But I did have a nice glass of wine when I got home…..at 7:30!
Sometimes I think I’m really out of my mind. I’m finished work in about 3 weeks…..done, retired! None of this “project” will be my problem after that. So why do I care? I’m actually worried about who will carry on with my part after. There are two other gals on it with me but they’ve already got their hands full without taking on the stuff that I’m doing…..or the next thing I’ll start working on, probably next week….which there is not a hope in hell I’ll have finished before the 15th of April!
I don’t want to leave it unfinished but what can I do about it? This is just how I am. Regardless of what state everything is in when I leave, I pretty sure once I’m out of the office for a week or two, all this will just be a distance memory of work life.
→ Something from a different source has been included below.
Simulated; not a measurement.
{"formula": "Lu2Ni3B6", "space_group": "Cmmm", "property": "electric field gradients and quadrupole couplings", "method": {"name": "r²SCAN", "program": "our DFT code", "known_error": "In our tests on 74 crystals, none a known magnet or with a U, 83 quadrupole couplings lay typically 10% from the measured ones, but small ones can be far off, and in four salts with nearly degenerate d orbitals Fe's Mössbauer splittings were mostly 1.6 to 3 times too large."}, "notes": ["The gradients are for atoms at rest. Vzz is the tensor's principal value of largest size. A coupling is the size of eQVzz/h, for the isotope's tabulated quadrupole moment Q (Stone, IAEA, INDC(NDS)-0833, 2021). A site's number counts its element's sites in the structure's order.", "Spin–orbit coupling is left out, which can move the gradients at and beside Lu. In our tests it moved some heavy elements' by next to nothing, and Bi's in Bi₂Se₃ by over half.", "The gradients are those of the magnetic state, whose order, uneven filling of the orbitals or slight distortion can give a site a gradient or an asymmetry that the structure's symmetry forbids. Where it makes a site's atoms differ, the largest is given. An NQR line leaves out the hyperfine field of that order, which would split it."], "caution": "Some of these results are doubtful; see the notes after them.", "values": {"sites": {"Lu": {"Vzz_1e21_V_per_m2": -7.18, "asymmetry": 1.0, "isotope": "175Lu", "quadrupole_coupling_size_MHz": 606, "highest_NQR_line_MHz": 116}, "Ni1": {"Vzz_1e21_V_per_m2": 0.42, "asymmetry": 0.21, "isotope": "61Ni", "quadrupole_coupling_size_MHz": 1.66, "highest_NQR_line_MHz": 0.838}, "Ni2": {"Vzz_1e21_V_per_m2": -2.12, "asymmetry": 0.9, "isotope": "61Ni", "quadrupole_coupling_size_MHz": 8.29, "highest_NQR_line_MHz": 4.67}, "B1": {"Vzz_1e21_V_per_m2": 0.74, "asymmetry": 0.91, "Vzz_axis": "along c", "isotope": "11B", "quadrupole_coupling_size_MHz": 0.729, "highest_NQR_line_MHz": 0.411}, "B2": {"Vzz_1e21_V_per_m2": -0.82, "asymmetry": 0.26, "Vzz_axis": "at 28° to its shortest bond (to B)", "isotope": "11B", "quadrupole_coupling_size_MHz": 0.802, "highest_NQR_line_MHz": 0.406}}}, "structure": {"cell": {"a": 7.598, "b": 8.557, "c": 3.401}, "sites": [["Lu", "4i", 0, 0.2239, 0], ["Ni", "2c", 0.5, 0, 0.5], ["Ni", "4g", 0.2737, 0, 0], ["B", "4h", 0.1125, 0, 0.5], ["B", "8q", 0.2331, 0.3497, 0.5]], "relaxed_in": "r²SCAN", "starting_structure": "a measured one from the Crystallography Open Database"}, "ground_state": {"method": "r²SCAN", "program": "our DFT code", "energy_above_hull_meV_per_atom": 0, "magnetic_order": "ferromagnetic", "kind_of_order_is_decided_in_this_method": false}, "notes_on_the_results": {"notes": ["By Löwdin's projections, B1's p orbital along the axis of Vzz holds 0.90 electrons, and the two across it 0.89 each on average; B2's p orbital along the axis of Vzz holds 0.89 electrons, and the two across it 0.91 each on average. These counts move charge from anions to cations, so they compare only between sites with like neighbours, and to about 0.03 electron. In our tests an imbalance of under 0.2 electron followed the gradient poorly.", "The gradient at Ni1 and Ni2 is less sure than the known error says. In our repeats of gradients over 0.3 × 10²¹ V/m² that passed our other checks, our DFT code's and VASP's sizes differed by over a quarter at 17 of 48 sites of Ni and 12 of 44 of Ir, against 4% of all others.", "At Lu, Ni1 and Ni2, a coarser mesh of k-points may change the gradient by up to a quarter, or by 0.04 × 10²¹ V/m² where it is small.", "Where the asymmetry is near 1, Vzz's sign and axis say little.", "The remaining notes are on the crystal's structure and ground state.", "The magnetic order is undecided, since the lowest states are too close to rank with confidence. DFT often gives a metal weak moments that the real one lacks, so this one's may not be real."]}, "run_times": {"this_property": ["Our DFT code, r²SCAN single point with electric field gradients, 2 runs (11 atoms, spin-polarised): 50 s (784 k-points) and 1.9 min (1,782 k-points) on 16 vCPUs (AMD EPYC).", "Our DFT code, r²SCAN single point (11 atoms, 960 k-points, spin-polarised): 64 s on 16 vCPUs (AMD EPYC).", "Together these used 60 vCPU-minutes."]}}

But until then I have this little bit of panic, stress, anxiety, or whatever you want to call it about leaving things, especially things with my name on them, unfinished.
Like other things, I don’t like feeling like this but I’m not sure how to deal with it. I can’t seem to talk myself out of it……I’ve tried all the usual…..”it’s work, not your life”, you’re doing what you can do”, “I didn’t MAKE these problems”, “there’s light at the end of the tunnel” etc. etc. etc. I was always pretty good at separating work life from home life…..I never used to “bring it home” with me. So why am I doing it now?
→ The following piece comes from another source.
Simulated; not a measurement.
{"formula": "RbNbO3", "space_group": "P4mm", "property": "point defect", "of": {"defect": "interstitial O"}, "method": {"name": "r²SCAN supercell at one k-point, searched from several starting structures in PBEsol, corrected for its size, and set against HSE06's band edges", "program": "VASP 6.6.1, with our DFT code for the band edges and the permittivity, and pydefect 0.10.1 for the correction"}, "notes": ["Charges from 0 to −2 were calculated, in a supercell of 50 atoms whose images lie 10.2 Å apart. There, at one mean-value k-point, away from Γ, VASP relaxed nine defect structures with PBEsol, and then, with r²SCAN, the best at each charge that the defect held. A relaxation stops, often at its first step in the second functional, once it is predicted to gain under 4 meV more in the first or 8 meV in the second, and that gain is counted. One that runs out of steps may have up to 50 meV left. The size correction (after Kumagai and Oba) uses a static permittivity of 6 to 42 by axis.", "Only its likeliest places were calculated, so a lower one may have been missed. Only the nearest neighbours are listed, so longer bonds may be left out. In such a compound of Nb, HSE06's gap may be too wide as well as too narrow, and the levels' depths err with it. The edges' error also passes into the formation energies of charged states, and of those with a shallow or localised carrier.", "The remaining notes are on the crystal's structure and ground state.", "The measured crystal that matches it was made under high pressure, and may be only metastable at normal pressure.", "A real form can lie above another if it is made at high pressure or temperature. DFT can also misrank two forms, as r²SCAN puts rutile above anatase, and hcp Co above bcc.", "The gap in r²SCAN is typically 20 to 30% too narrow, by our tests."], "caution": "Some of these results are doubtful; see the notes after them.", "structure": {"cell": {"a": 3.837, "c": 5.506}, "sites": [["Rb", "1a", 0, 0, 0], ["Nb", "1b", 0.5, 0.5, 0.5083], ["O", "1b", 0.5, 0.5, 0.1854], ["O", "2c", 0.5, 0, 0.5974]], "relaxed_in": "r²SCAN", "starting_structure": "a measured one from the Crystallography Open Database"}, "values": {"host_band_gap_eV": 3.06, "stable_charges": [0, -2], "further_charges_may_be_stable": true, "transition_levels": [{"charges": "0/-2", "above_valence_band_eV": 1.85, "below_conduction_band_eV": 1.22}], "formation_energy_with_fermi_level_at_valence_band_top_eV": {"0": 2.11, "-2": 5.8}, "formation_energy_with_fermi_level_in_mid_gap_eV": 2.11, "growth_for_these_energies": {"favours_the_defect": "most", "chemical_potentials_from_elements_at_0_K_eV": {"O": -1.1}, "in_equilibrium_with": ["O₂ gas at 1000 K and 1 bar"]}, "opposite_growth": {"chemical_potentials_from_elements_at_0_K_eV": {"O": -4.18}, "in_equilibrium_with": ["solid Rb₃NbO₄ from Alexandria", "solid Rb₃Nb₅O₁₀ from our own calculations"], "adds_to_formation_energy_eV": 3.08}}, "ground_state": {"method": "r²SCAN", "program": "our DFT code", "energy_above_hull_meV_per_atom": 19, "magnetic_order": "none"}, "notes_on_the_results": {"notes": ["Aligned by the mean electrostatic potential, HSE06's valence-band top lies 0.70 eV below r²SCAN's, and its conduction-band bottom 0.30 eV above r²SCAN's, whose gap is 2.07 eV with the supercell's settings. Unless it is said below, a deep level stays put while those edges move, so its depth changes by that edge's shift.", "The level (0/−2) takes more than one electron at once (negative U), and there the charge −1 lies 0.35 eV higher with its hole self-trapped (and its self-interaction taken out).", "At a charge of −2, it has 2 Nb at 2.00 Å, 3 O at 2.33 to 2.40 Å and 2 Rb at 2.58 to 2.67 Å. At a charge of 0, it has 1 O at 1.50 Å.", "From its element at 0 K, whatever else that would form, it costs 1.10 eV less.", "The following capture's numbers are only for information, and aren't settled, since one of its two states is never stable. At a charge of −1 the defect can capture an electron from the conduction-band bottom, which frees 1.57 eV. The atoms then move, by 3.3 amu^½ Å in mass-weighted distance, and give 1.43 eV to phonons, so the emission peaks at 0.13 eV. Of that relaxation, 0.45 eV is the correction for the cell's size, mostly for the ions' polarisation beyond it. The motion and its forces are only those within the cell. By the forces that set off that motion, the phonons' mean energy is 67 meV, and so the Huang–Rhys factor is 22. That makes the band 0.73 eV wide at half its height in the cold, and 0.79 eV at 300 K. The two states' parabolas cross 0.00 eV up, which is the classical barrier to capture without light. Any error in HSE06's gap passes into these energies. This capture is at the level (−1/−2), 1.49 eV above the valence-band top and 1.57 eV below the conduction-band bottom. That isn't among the levels above, since the state at a charge of −1 misses being stable by 0.35 eV where it comes nearest. In that state the hole traps itself. 55% of its orbital is on one O, with 22% on another O and 8% on one Nb nearby. The first O's bond to Nb, of 1.85 Å, lengthens by 0.14 Å, and its 4 bonds to Rb, of 2.70 to 3.33 Å, change by between −0.12 and +0.09 Å.", "No run was made at a positive charge, since the search stops where PBEsol shows no level of the defect's own for more holes, so such a state isn't ruled out. Not every starting structure settled in the search for a distortion that traps a hole at a charge of −2, so a lower state at a charge of −1 may have been missed.", "These further numbers aren't settled. At a charge of −1 the search for a trapped hole found one that is bound by 1.68 eV, but its level reached the gap's other edge, where this method can't follow it.", "With the Fermi level at the valence-band top, the formation energy is 4.31 eV at a charge of −1. By these runs that charge is never stable.", "O₂ is taken as no richer than at 1000 K and 1 bar, and all else is at 0 K. With the Fermi level less than 0.16 eV below the conduction-band bottom its energy is below zero, so it would form until it had pushed the Fermi level back.", "The remaining notes are on the crystal's structure and ground state.", "The crystal's relaxation moved far from the starting structure.", "Its volume ends 17% larger and its cell's c ends 28% longer than in the measured structure from which it began, which is beyond the usual error.", "The crystal lies 19 meV per atom above another structure of this formula, a measured one (COD 1530739) in space group P-1."], "on_the_method": {"known_error": "This sort of defect wasn't checked systematically, but donors' levels deeper than 0.1 eV were 0.4 eV from measured ones on average, and anion vacancies' 0.6 eV; formation energies were 0.5 eV off for Schottky and Frenkel pairs, nearly all in halides, and a like calculation of neutral oxygen vacancies was 0.8 eV off."}}, "run_times": {"this_property": ["Our DFT code, r²SCAN single point (5 atoms, 100 k-points): 6 s on 4 vCPUs (Intel Xeon).", "Our DFT code, HSE06 single point with band energies (5 atoms, 108 k-points, bands at 2 k-points): 11 s on 16 vCPUs (AMD EPYC).", "Our DFT code, r²SCAN single point with band energies (5 atoms, 216 k-points, bands at 4 k-points): 11 s on 4 vCPUs (Intel Xeon).", "Our DFT code, r²SCAN DFPT Γ-point phonons, permittivity and Born charges with their ground state (5 atoms, 100 k-points, further k-points of its own for the field's response): 63 s on 4 vCPUs (Intel Xeon).", "pydefect, finite-size charge corrections, 13 runs: 1 to 3 s each on 4 vCPUs, summing to 26 s.", "Its runs, timed or not, include those on the perfect crystal, and any on an element, but not those behind its hull of competing phases."]}}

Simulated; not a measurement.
{"formula": "C9H9N", "space_group": "P2_1/c", "property": "relaxed structure and formation energy", "method": {"name": "r²SCAN+rVV10", "program": "dft", "known_error": "On molecular and organic crystals with hydrogen in our tests, none with a Hubbard U, it put 14 formation energies 0.1 eV per atom below their measured enthalpies, and made volumes 5% too small, on average. Its competing phases and elements may have used any of our builds. Put on one zero, their energies agreed within 0.13 meV per atom in nine of ten, but about one magnetic run in fifty ended in another state."}, "notes": ["The hull is built from a list of measured and predicted phases of these elements, in the same method. Most of those were relaxed by a learned potential and then loosely by DFT, which in a few left the potential's cell as it was.", "The formation energy leaves out zero-point energy, which matters with so much hydrogen.", "The cohesive energy is relative to free atoms, and not to free molecules.", "An organic compound can lie far above the hull and still keep, since its bonds change only over high barriers.", "The groups are judged by their atoms' distances, and leave out bonds to metals.", "A label such as C1 counts that element's sites, in the structure's order.", "The formation energy is relative to graphite, H₂ molecules and N₂ molecules.", "Our list of phases has no other structure of this formula, so none was compared.", "In a crystal of molecules, the gap in r²SCAN+rVV10 was typically 35 to 45% narrower than by G₀W₀ in our tests."], "structure": {"cell": {"a": 8.631, "b": 12.68, "c": 7.121, "beta": 115.08}, "sites": [["C", "4e", 0.0114, 0.1447, 0.2035], ["C", "4e", 0.0612, 0.5501, 0.2708], ["C", "4e", 0.0802, 0.7377, 0.3156], ["C", "4e", 0.1727, 0.1451, 0.1951], ["C", "4e", 0.2209, 0.5521, 0.2673], ["C", "4e", 0.2395, 0.7336, 0.31], ["C", "4e", 0.3101, 0.144, 0.1881], ["C", "4e", 0.3044, 0.0458, 0.7374], ["C", "4e", 0.3397, 0.6678, 0.8274], ["H", "4e", -0.0059, 0.0236, 0.7571], ["H", "4e", 0.0289, 0.6878, 0.8378], ["H", "4e", 0.2331, 0.1167, 0.737], ["H", "4e", 0.357, 0.6243, 0.9673], ["H", "4e", 0.3157, 0.0423, 0.5902], ["H", "4e", 0.2725, 0.6157, 0.695], ["H", "4e", 0.4342, 0.143, 0.1855], ["H", "4e", 0.4339, 0.0536, 0.8598], ["H", "4e", 0.4648, 0.6863, 0.8336], ["N", "4e", 0.3086, 0.6424, 0.2885]], "relaxed_in": "r²SCAN+rVV10", "before_relaxation": {"source": "a measured one from the Crystallography Open Database", "space_group": "P2_1/c", "cell": {"a": 8.731, "b": 12.87, "c": 7.312, "beta": 113.94}, "sites": [["C", "4e", 0.0079, 0.1463, 0.2063], ["C", "4e", 0.0661, 0.5535, 0.2717], ["C", "4e", 0.0805, 0.7385, 0.3092], ["C", "4e", 0.1698, 0.1467, 0.1981], ["C", "4e", 0.2235, 0.5563, 0.2658], ["C", "4e", 0.2379, 0.7353, 0.3028], ["C", "4e", 0.3041, 0.147, 0.1924], ["C", "4e", 0.3078, 0.0413, 0.7392], ["C", "4e", 0.3366, 0.6671, 0.8175], ["H", "4e", 0.0096, 0.0108, 0.7608], ["H", "4e", 0.0338, 0.697, 0.8239], ["H", "4e", 0.244, 0.1021, 0.7492], ["H", "4e", 0.3025, 0.6138, 0.8893], ["H", "4e", 0.3123, 0.0404, 0.6075], ["H", "4e", 0.3152, 0.6421, 0.6828], ["H", "4e", 0.4113, 0.1472, 0.1878], ["H", "4e", 0.4219, 0.0449, 0.8437], ["H", "4e", 0.4564, 0.6817, 0.8901], ["N", "4e", 0.3083, 0.6456, 0.2819]]}}, "values": {"formation_energy_eV_per_atom": 0.064, "energy_above_hull_meV_per_atom": 242, "cohesive_energy_eV_per_atom": 4.95, "band_gap_eV": 3.62, "gap_is_direct": false, "least_direct_gap_eV": 3.64, "density_g_per_cm3": 1.23, "volume_Å3_per_atom": 9.29, "magnetic_order": "none", "covalent_groups_of_non_metals_per_formula_unit": {"C9H9N": 1}, "dimensions_of_bonding": 0, "is_polar": false, "nearest_neighbours_Å": {"C–H": 1.08, "C–C": 1.21, "C–N": 1.34}, "neighbours": {"C1": "3 C (1 at 1.39, 1 at 1.40 and 1 at 1.42 Å)", "C2 and C3": "1 H at 1.08 Å and 2 C at 1.39 to 1.40 Å (C–C–C 119°)", "C4": "2 C at 1.21 and 1.42 Å (179° apart)", "C5 and C6": "1 N at 1.34 Å and 2 C at 1.39 to 1.50 Å", "C7": "1 H at 1.08 Å and 1 C at 1.21 Å", "C8 and C9": "3 H at 1.09 Å and 1 C at 1.50 Å", "H1, H2, H3, H4, H5, H6, H7, H8 and H9": "1 C at 1.08 to 1.09 Å", "N": "2 C at 1.34 Å (119° apart)"}, "lowest_mixture_of_other_formulas": [{"formula": "CH4", "space_group": "I-43m", "share_of_atoms": 0.395, "formation_energy_eV_per_atom": -0.258, "structure_is_from": "the Materials Project"}, {"formula": "C", "share_of_atoms": 0.395}, {"formula": "NH3", "space_group": "P2_13", "share_of_atoms": 0.21, "formation_energy_eV_per_atom": -0.365, "structure_is_from": "the Materials Project"}], "energy_above_that_mixture_meV_per_atom": 242}, "measured": ["Measured at 100 K: a = 8.731 Å, b = 12.870 Å, c = 7.312 Å and β = 113.94° (Winkelhaus et al., Dalton transactions, 2012; COD 7019827). The relaxed volume is 6.0% smaller. In the measured cell, the relaxed fractional coordinates put every atom but H within 0.09 Å of its measured place, and every H within 0.60 Å. A measured place of H is often rough, above all where it was found with X-rays, which hardly see H and put it too near the atom that it is bonded to."], "notes_on_the_results": {"notes": ["DFT reaches this structure both by itself and after a learned potential has taken the relaxation's first steps. No distortion of lower symmetry was looked for, except any that an order of spins or orbitals brings, so the crystal may be unstable against one.", "Its volume ends 6% smaller than in the measured structure from which it began. The calculation leaves out thermal and zero-point expansion.", "The strongest bonds, judged by their lengths, form separate C₉H₉N groups, and the shortest contact between those is H–N at 2.15 Å. Between atoms other than H it is C–C at 3.21 Å.", "No moments survive from a start with parallel spins.", "The band gap is indirect, from Γ to the zone-boundary point k = (0.5, 0, 0). The least direct gap lies at a point near k = (0.36, 0, −0.06). Here k is in the reciprocal axes of the conventional cell."]}, "run_times": {"relaxation_and_ground_state": ["The learned potential PET-MAD, first guess at the structure, which DFT may not use (76 atoms): 60 s on 4 vCPUs (AMD EPYC).", "r²SCAN+rVV10 single point, 2 runs (76 atoms, spin-polarised): 8 s (12 k-points) and 19 s (20 k-points) on 16 vCPUs.", "r²SCAN+rVV10 relaxation, 6 runs (76 atoms): from 7 s (12 k-points, 4 steps) to 99 s (20 k-points, 23 steps) on 16 vCPUs, summing to 3.2 min.", "r²SCAN+rVV10 single point with band energies, 3 runs (76 atoms, 20 k-points): from 16 s (bands at 20 k-points) to 40 s (bands at 69 k-points) on 16 vCPUs (Intel Xeon), summing to 73 s.", "Together these used 83 vCPU-minutes."]}}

I guess the good thing about this is that it’s a diversion from those “other thoughts” except for the other night. I think I was just over tired that night…so I need to make sure I’m getting enough sleep…..I do have control over that. I did get to bed earlier last night and feel a lot better this morning.
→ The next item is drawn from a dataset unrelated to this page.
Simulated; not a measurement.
{"formula": "Cs2Pt(NO3)5", "space_group": "P3_221", "property": "relaxed structure and formation energy", "method": {"name": "r²SCAN", "program": "dft", "known_error": "On oxides and halides in our tests, it missed measured formation enthalpies by 0.07 eV per atom and volumes by 1% on average. Its competing phases and elements may have used any of our builds. Put on one zero, their energies agreed within 0.13 meV per atom in nine of ten, but about one magnetic run in fifty ended in another state."}, "notes": ["A learned potential took the relaxation's first steps, and DFT finished it. No distortion of lower symmetry was looked for, except any that an order of spins or orbitals brings, so the crystal may be unstable against one.", "The values with spin–orbit coupling rest on a further run, with no atom moved and the spins started along c. All the others leave it out.", "The hull is built from a list of measured and predicted phases of these elements, in the same method. Most of those were relaxed by a learned potential and then loosely by DFT, which in a few left the potential's cell as it was.", "In our tests the cohesive energies of 22 transition metals missed by 0.4 eV per atom on average, and a compound carries its elements' errors in proportion.", "A label such as Cs1 counts that element's sites, in the structure's order.", "The formation energy is relative to bcc Cs, fcc Pt, N₂ molecules and O₂ molecules.", "Our list of phases has no other structure of this formula, so none was compared.", "The magnetic orders were compared without spin–orbit coupling, which is strong on Pt, and can change which is lowest.", "r²SCAN can choose the wrong magnetic order, or give one to a crystal that really has none."], "caution": "Some of these results are doubtful; see the notes after them.", "structure": {"cell": {"a": 11.336, "c": 9.908}, "sites": [["Cs", "3a", 0.2972, 0, "2/3"], ["Cs", "3b", 0.4566, 0, "1/6"], ["Pt", "3a", 0.695, 0, "2/3"], ["N", "3a", 0.9273, 0, "2/3"], ["N", "6c", 0.0868, 0.7408, 0.0529], ["N", "6c", 0.2468, 0.6818, 0.4202], ["O", "3a", 0.0338, 0, "2/3"], ["O", "6c", 0.0346, 0.6987, 0.6345], ["O", "6c", 0.0927, 0.913, 0.3916], ["O", "6c", 0.1161, 0.602, 0.3981], ["O", "6c", 0.1319, 0.7692, 0.18], ["O", "6c", 0.1748, 0.7954, 0.967], ["O", "6c", 0.1937, 0.4883, 0.0884], ["O", "6c", 0.3128, 0.6248, 0.4383]], "relaxed_in": "r²SCAN", "before_relaxation": {"source": "a guess, made by putting other elements into another crystal's structure, and relaxing or resizing it with learned potentials", "space_group": "P3_221", "cell": {"a": 11.418, "c": 10.305}, "sites": [["Cs", "3a", 0.2955, 0, "2/3"], ["Cs", "3b", 0.4626, 0, "1/6"], ["Pt", "3a", 0.6935, 0, "2/3"], ["N", "3a", 0.9135, 0, "2/3"], ["N", "6c", 0.091, 0.7473, 0.0611], ["N", "6c", 0.2394, 0.6837, 0.4191], ["O", "3a", 0.0182, 0, "2/3"], ["O", "6c", 0.0288, 0.7004, 0.6303], ["O", "6c", 0.0886, 0.8948, 0.3942], ["O", "6c", 0.1053, 0.6056, 0.3983], ["O", "6c", 0.1337, 0.7682, 0.1847], ["O", "6c", 0.1813, 0.8085, 0.9823], ["O", "6c", 0.1934, 0.4844, 0.0874], ["O", "6c", 0.2961, 0.6191, 0.4364]]}}, "values": {"formation_energy_eV_per_atom": -0.616, "energy_above_hull_meV_per_atom": 2, "cohesive_energy_eV_per_atom": 3.82, "band_gap_eV": 1.23, "gap_is_direct": true, "least_direct_gap_eV": 1.23, "density_g_per_cm3": 3.48, "volume_Å3_per_atom": 15.98, "magnetic_order": "ferromagnetic", "kind_of_order_is_decided_in_this_method": false, "net_moment_μB_per_formula_unit": 1.0, "formation_energy_with_spin_orbit_eV_per_atom": -0.617, "band_gap_with_spin_orbit_eV": 1.2, "dimensions_of_bonding": 3, "is_polar": false, "nearest_neighbours_Å": {"N–O": 1.21, "Pt–O": 2.0, "Cs–O": 2.99}, "neighbours": {"Cs1": "11 O at 2.99 to 3.60 Å [2 more O at 3.78 Å]", "Cs2": "12 O at 3.24 to 3.58 Å", "Pt": "6 O (2 at 2.00, 2 at 2.15 and 2 at 2.22 Å)", "N1, N2 and N3": "3 O at 1.21 to 1.34 Å", "O1 and O8": "1 N at 1.21 to 1.22 Å and 1 Cs at 2.99 to 3.24 Å", "O2 and O7": "1 N at 1.22 to 1.23 Å and 2 Cs at 3.23 to 3.26 Å", "O3, O4 and O5": "1 N at 1.28 to 1.34 Å, 1 Pt at 2.00 to 2.22 Å (N–O–Pt 94 to 120°) and 1 Cs at 3.09 to 3.39 Å", "O6": "1 N at 1.22 Å and 3 Cs (1 at 3.48, 1 at 3.58 and 1 at 3.60 Å)"}, "shortest_distances_of_other_pairs_Å": {"Cs–N": 3.59}, "lowest_mixture_of_other_formulas": [{"formula": "CsNO3", "space_group": "P3_1", "share_of_atoms": 0.435, "formation_energy_eV_per_atom": -1.072}, {"formula": "N2O4", "space_group": "Im-3", "share_of_atoms": 0.391, "formation_energy_eV_per_atom": -0.176, "structure_is_from": "the Materials Project"}, {"formula": "PtO2", "space_group": "Pnnm", "share_of_atoms": 0.13, "formation_energy_eV_per_atom": -0.625, "structure_is_from": "the Materials Project"}, {"formula": "O2", "space_group": "C2/m", "share_of_atoms": 0.043, "formation_energy_eV_per_atom": -0.028, "structure_is_from": "the Materials Project"}], "energy_above_that_mixture_meV_per_atom": 2}, "notes_on_the_results": {"notes": ["The lowest orders that were compared lie within 1 meV per magnetic atom of each other, so in this method the crystal would order only below about 10 K, if at all, unless other pairs of spins couple more strongly.", "Through its 6 O, Pt shares an edge with 1 N, and corners with 4 N. Through its 3 O, N1 shares an edge with 1 Pt. Through their 3 O, N2 and N3 each share a corner with 1 Pt. That count leaves out Cs.", "The relaxed crystal is itself among the listed phases, one built by analogy with a form of Cs₂CrN₅O₁₅.", "The magnetic order is undecided, since the lowest states are too close to rank with confidence.", "The band gap is direct, at A. Both edges of the gap belong to the majority spin. The valence bands are as high at L, to within 0.01 eV.", "Without a U, the gap in r²SCAN of a compound with moments on an open d shell can be several times too narrow."]}, "run_times": {"relaxation_and_ground_state": ["The learned potential PET-MAD, first guess at the structure, which DFT may not use (69 atoms): 23 s on 4 vCPUs (AMD EPYC).", "r²SCAN single point, 10 runs (spin-polarised): from 14 s (69 atoms, 9 k-points, light settings) to 7.8 min (138 atoms, 24 k-points) on 16 vCPUs, summing to 17 min.", "r²SCAN single point (69 atoms, 9 k-points, light settings): 63 s on 4 vCPUs (Intel Xeon).", "r²SCAN relaxation (69 atoms, 3×3×3 k-mesh, spin-polarised, 12 steps): 4.0 min on 16 vCPUs (Intel Xeon).", "r²SCAN single point with band energies, 3 runs (69 atoms, spin-polarised): from 47 s (9 k-points, bands at 12 k-points) to 3.8 min (48 k-points, bands at 33 k-points) on 16 vCPUs (Intel Xeon), summing to 7.5 min.", "r²SCAN+SOC single point with band energies (69 atoms, 9 k-points, bands at 12 k-points): 2.7 min on 16 vCPUs (Intel Xeon).", "Together these used 8.5 vCPU-hours."]}}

Maybe all this anxiety is just about change. Not knowing what retired life will be like. Retiring on my own. Will I do all the things I’ve planned? Does it matter if I do? Will I end up doing nothing and being a couch potato? Who would have thought that retiring could be stressful?
I definitely think waiting a year to do it was the right thing to do. Or maybe not! Maybe if I’d just done it in the midst of all the other chaos in my life last year it would have just blended in with everything else. But you don’t make another life changing decision like that on top of one that has just happened……certainly not while you’re not thinking straight……..yes, waiting until I had my new normal in some type of order was definitely the right thing to do……yes, definitely, for sure…….
I spent another hour on my pictures last night…..so I’m about a third of the way through them now. Already so much that I’d forgotten about on that trip!